This, then, we may say is the characteristic attitude of the man of to-day,—before the processes of nature, awe and reverence; before the life of humanity, sympathy and tenderness.

But now rises a heart-moving question. The dearest article of religious faith has been a Divine Power, governing the universe and holding to man an intimate relation involving issues of supreme significance to humanity. At this point modern thought falters. The long-familiar expression of that belief is the assertion of a personal, providential, all-just, and all-loving God. What reason have men assigned to themselves for belief in such a God, while confronted all the time by the fearful spectacle of a world in which sin and misery perpetually mingle with goodness and happiness? What has been the resource of the Christian intellect against that mystery of evil which baffled the questioner in the book of Job, and drove Lucretius to virtual atheism, and left Marcus Aurelius in doubt whether there be gods or not? The resource of the Christian thinker has been his belief that Jesus Christ was God incarnate. Here was a soul which was sinless and holy, which loved sinners so as to die for them; and this was God himself. That belief has been the foundation of Christian theology.
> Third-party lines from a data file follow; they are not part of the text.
DFT results

Q: What does r2SCAN give for Sn4Ru4Sr3 (I-43m)?
A: The mean net atomic charge of Sr from Bader analysis is 1.36 e, the mean net atomic charge of Ru from Bader analysis is -0.69 e and the mean net atomic charge of Sn from Bader analysis is -0.33 e.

Computed values

DFT-PBEsol gives ordered K2.5Li0.5Sb [#166] a volume of 37 A^3/atom.

DFT-r2SCAN predicts that Mg2CuNiGe2 (magnesium copper nickel germanide) [#72] has a volume of 16 A^3/atom.

TM predicts that YGaN2 (yttrium gallium nitride) [#156] has a volume of 15 A^3/atom.

DFT-r2SCAN gives Cu2HgSnSe3S [#8] a volume of 24 A^3/atom.

PET-OMAD-S (machine-learned potential) predicts that CdHg4SeTe4 [#44] has a volume of 33 A^3/atom.

rev-vdW-DF2 predicts that ordered HfS1.5Se0.5 [#164] has a volume of 23 A^3/atom.

DFT-PBEsol gives MnAl (manganese aluminum) [#141] a volume of 13 A^3/atom.

DFT-r2SCAN predicts that intermetallic WPt3Ag2 [#123] has a volume of 16 A^3/atom.

HSE06+D3 predicts that ScBiSb2Se6 [Cm] has a volume of 27 A^3/atom.

DFT-HSE06 predicts that LaTaO4 (lanthanum tantalate) [#15] has a volume of 14 A^3/atom. Experiment gives LaTaO4 (Cmc21) a volume of 13.63 Å³/atom (diffraction).

DFT-r2SCAN predicts that Ca2IrRh3 [R-3m] has a volume of 18 A^3/atom.

sX-LDA predicts that BeZnS2 [Pmn21] has a volume of 17 A^3/atom.

MACE-MPA-0 (machine-learned potential) gives ZnCd3Se8 [R-3] a volume of 25 A^3/atom.

DFT-PBEsol predicts that intermetallic Pd2Pt8Ag [#12] has a volume of 15 A^3/atom.

PET-OMAD-S (machine-learned potential) predicts that Pb6Se5Te [#164] has a volume of 29 A^3/atom.

SevenNet-0 (machine-learned potential) gives IrGaGe2 (iridium gallium germanide) [#63] a volume of 17 A^3/atom.

DFT-r2SCAN predicts that Sc4GeO8 [#12] has a volume of 12 A^3/atom.

DFT-PBEsol predicts that Pb3Sn3Te5Se [C2/m] has a volume of 31 A^3/atom.

DFT-r2SCAN gives Ag4Al3GaTe8 (silver aluminum gallium telluride) [#1] a volume of 30 A^3/atom.

MACE-MPA-0 (machine-learned potential) predicts that LiSr4Ta3O12 (lithium strontium tantalum oxide) [#229] has a volume of 13 A^3/atom.

DFT-HSE06 predicts that intermetallic Fe2Co3Ga [#12] has a volume of 12 A^3/atom.

DFT-r2SCAN predicts that intermetallic YNi2In [#194] has a volume of 18 A^3/atom.

DFT-r2SCAN gives CsRb2Mg12As9 (cesium rubidium magnesium arsenide) [#65] a volume of 26 A^3/atom.

DFT-PBEsol predicts that RhCo4 [R-3m] has a volume of 11 A^3/atom.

It left the mysteries of earth's sorrow and sin unexplained; but it offered the assurance, under a most living figure, that the author and final disposer of the whole was one whose nature was love itself.
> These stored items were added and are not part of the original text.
Computed values

Task: estimate the rVV10 result for Ir10NiAg (I4/mmm) (remark: doubtful: it includes the strain energy of another functional's geometry).
Answer: ΔH_f 0.16 eV per atom

Task: estimate the DFT (PBEsol) result for Y4Au3Cd (P4/mmm).
Answer: elastic stiffness constant C33 108.8 GPa, elastic stiffness constant C44 39.11 GPa, ν (Hill average) 0.327, longitudinal sound velocity v_l (polycrystalline) 3.660 km/s, speed of sound (shear waves, polycrystal) 1.855 km/s and Debye temperature from elastic constants 217.5 K

Q: What does HSE06 hybrid DFT give for In3GaP4 (P-4m2) (cell parameters taken from In3GaAs4)?
A: The computed energy band gap is 0.89 eV.
In experiments on In0.75Ga0.25P (P63mc), the band gap is 1.6 eV (nanostructure, 10 K, photoluminescence assigned to band-to-band emission).

Q: What does HSE06 hybrid DFT give for CaYCuS3 (C2/m) (remark: without LO-TO splitting)?
A: The maximum zone-center phonon frequency (no LO-TO splitting) is 309 1/cm.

When it ceases to be believed that Jesus was God, the corner-stone of this whole structure of belief, as an intellectual conception, is gone. The void is concealed for a while by intermediate theories,—that Jesus was a kind of inferior deity, that he was at least a supernatural messenger. Frankly say that he was a man only, and we have really given up that intellectual ground of confidence in a God on which for many centuries men have stood. And, in that involuntary and most regretful surrender, and in the first impression following it, that the only discernible order is a mechanical order, with no room for worship, no hope of immortality, lies the tragedy of the thinking world to-day. For a multitude of minds, God is eclipsed, and the earth lies in shadow. In shadow, but not in despair. For still there is

"The prophetic soul
Of the wide world, dreaming of things to come."
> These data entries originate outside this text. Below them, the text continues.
Calculated properties

orthorhombic PbSi4C [Imm2] / GGA-PBEsol / calculated bandgap: 0.00 eV
tetragonal CrPt5 [P4/mmm] / r²SCAN / wavenumber of the lowest-lying optical phonon at the Brillouin zone centre (negative if imaginary): 51.54 cm-1
monoclinic PtSiO3 [C2/m] / rSCAN (remark: doubtful: it includes the strain energy of another functional's geometry) / formation energy from the elements: -1.75 eV atom⁻¹
hexagonal Mo4GaC2As [P-6m2] / GGA-PBEsol / K0: 216 GPa
tetragonal ScMnNi2 [P4/mmm] / HSE / volume per atom: 14.5 Å3/atom
Na2Al2S3Te [C2] / SevenNet-0+D3(BJ) (machine-learned potential) / volume per atom: 23.4 Å3/atom
orthorhombic WAlO4 [Cmmm], -3% axial strain in the [001] direction / GGA-PBEsol (remark: without LO-TO splitting) / maximum zone-center phonon frequency (no LO-TO splitting): 876 cm-1
Sr2AuAs [Fm-3m] / r²SCAN / wavenumber of the lowest-lying optical phonon at the Brillouin zone centre (negative if imaginary): 63.87 cm-1
orthorhombic cesium lead bromide [Cmcm] / GLLB-SC / calculated bandgap: 4.72 eV
cubic MgYCo4 [F-43m] / PET-OMat-S (machine-learned potential) / wavenumber of the lowest-lying optical phonon at the Brillouin zone centre (negative if imaginary): 124.7 cm-1
gamma''-NbNi3 [I4/mmm] / PET-OMat-S (machine-learned potential) / volume per atom: 12.4 Å3/atom [experimental value: volume = 12.14 Å³/atom (diffraction)]
Ba4Tl3InBi3As [Cm] / r²SCAN / volume per atom: 38.8 Å3/atom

First-principles data

r2SCAN+rVV10 predicts that BaAg2SbCl8 [P-1] has a V/N of 27.8 Å³ per atom.
r2SCAN gives Gd$_4$B$_4$O$_{11}$F$_2$ [C2/c] a Bader partial charge averaged over Gd sites of 2.26 e, a Bader partial charge averaged over B sites of 2.42 e, a Bader partial charge averaged over O sites of -1.55 e and a Bader partial charge averaged over F sites of -0.83 e.
r2SCAN+rVV10 gives C$_{24}$H$_{24}$N$_4$O$_4$Si [P-1] a mean N Bader volume of 14.2 Å³, a mean H Bader volume of 6.6 Å³, a mean Si Bader volume of 2.7 Å³, a mean C Bader volume of 10.1 Å³ and a mean O Bader volume of 16.3 Å³.
r2SCAN gives TlErMo$_2$O$_8$ [P-3m1] a conduction-band effective mass parallel to the ab plane of 1.2 mₑ and a m$_e$*[001] of 38 mₑ.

Slowly emerges a new conception. In the lowest depth of his spirit man has found that, in Robertson's words, "it is better to be true than to be false, better to be pure than to be sensual, better to be brave than to be a coward." By that sure and simple creed man lives through his darkest day. When the tree seems dead, that root lives. And presently there grows from it a nobler tree.

The turning-point from the old thought to the new is this: We see that the imperative task set to every man is not to understand the universe plan, but to live his own life successfully. It will quite suffice for most of us if we can each one do justice to the possibilities of his own existence. Those possibilities are something more than breathing and eating, sleeping and waking, toil and rest. Among his possibilities each man hopes are included contentment, joy, peace. At least there must be possible for him some right conformity to the conditions in which he is placed, some noble and spiritual satisfaction, some imparting of good to his fellow creatures. There is for him some best way of life, which it is his business to find and to follow.

And as he finds and follows it,—as he fills out the best possibilities of his own being,—so he must come into the truest relation possible for him with this whole mysterious frame of things we call the universe. As he is himself at his best, so he will get the best, the widest, the truest impression of the whole in which he is a part.

This, then, is the rational and hopeful way of addressing the supreme problem,—the problem, for the individual and for mankind, of a happiness and a success which shall be rooted in the true nature of things and the real order of the universe. We are not to start with any supposed comprehension of the general plan, whether as revealed by miracle or thought out by wise men. We are simply to live our own lives according to the best knowledge we have, the highest examples we know, the most satisfying results of our own experience. And, with whatever discipline and enrichment this process of right living may bring us, we are to hold our whole natures open, attentive, percipient to the world about us, and accept whatever shall disclose itself.

The two processes—right living and clear vision—blend constantly and intimately. We may distinguish them in our thoughts, but there is constant interplay between life and sight.

The business of living,—how infinitely complex it is, how endlessly laborious, yet how simple and how sure! Its central principle, we may say, is the right fitting of one's self to his surroundings. Modern science has learned that for every creature the condition of success is adaptation to its environment. We may use that way of speaking to express the prime necessity of man. His environment is a vast complexity of material, social, and spiritual realities.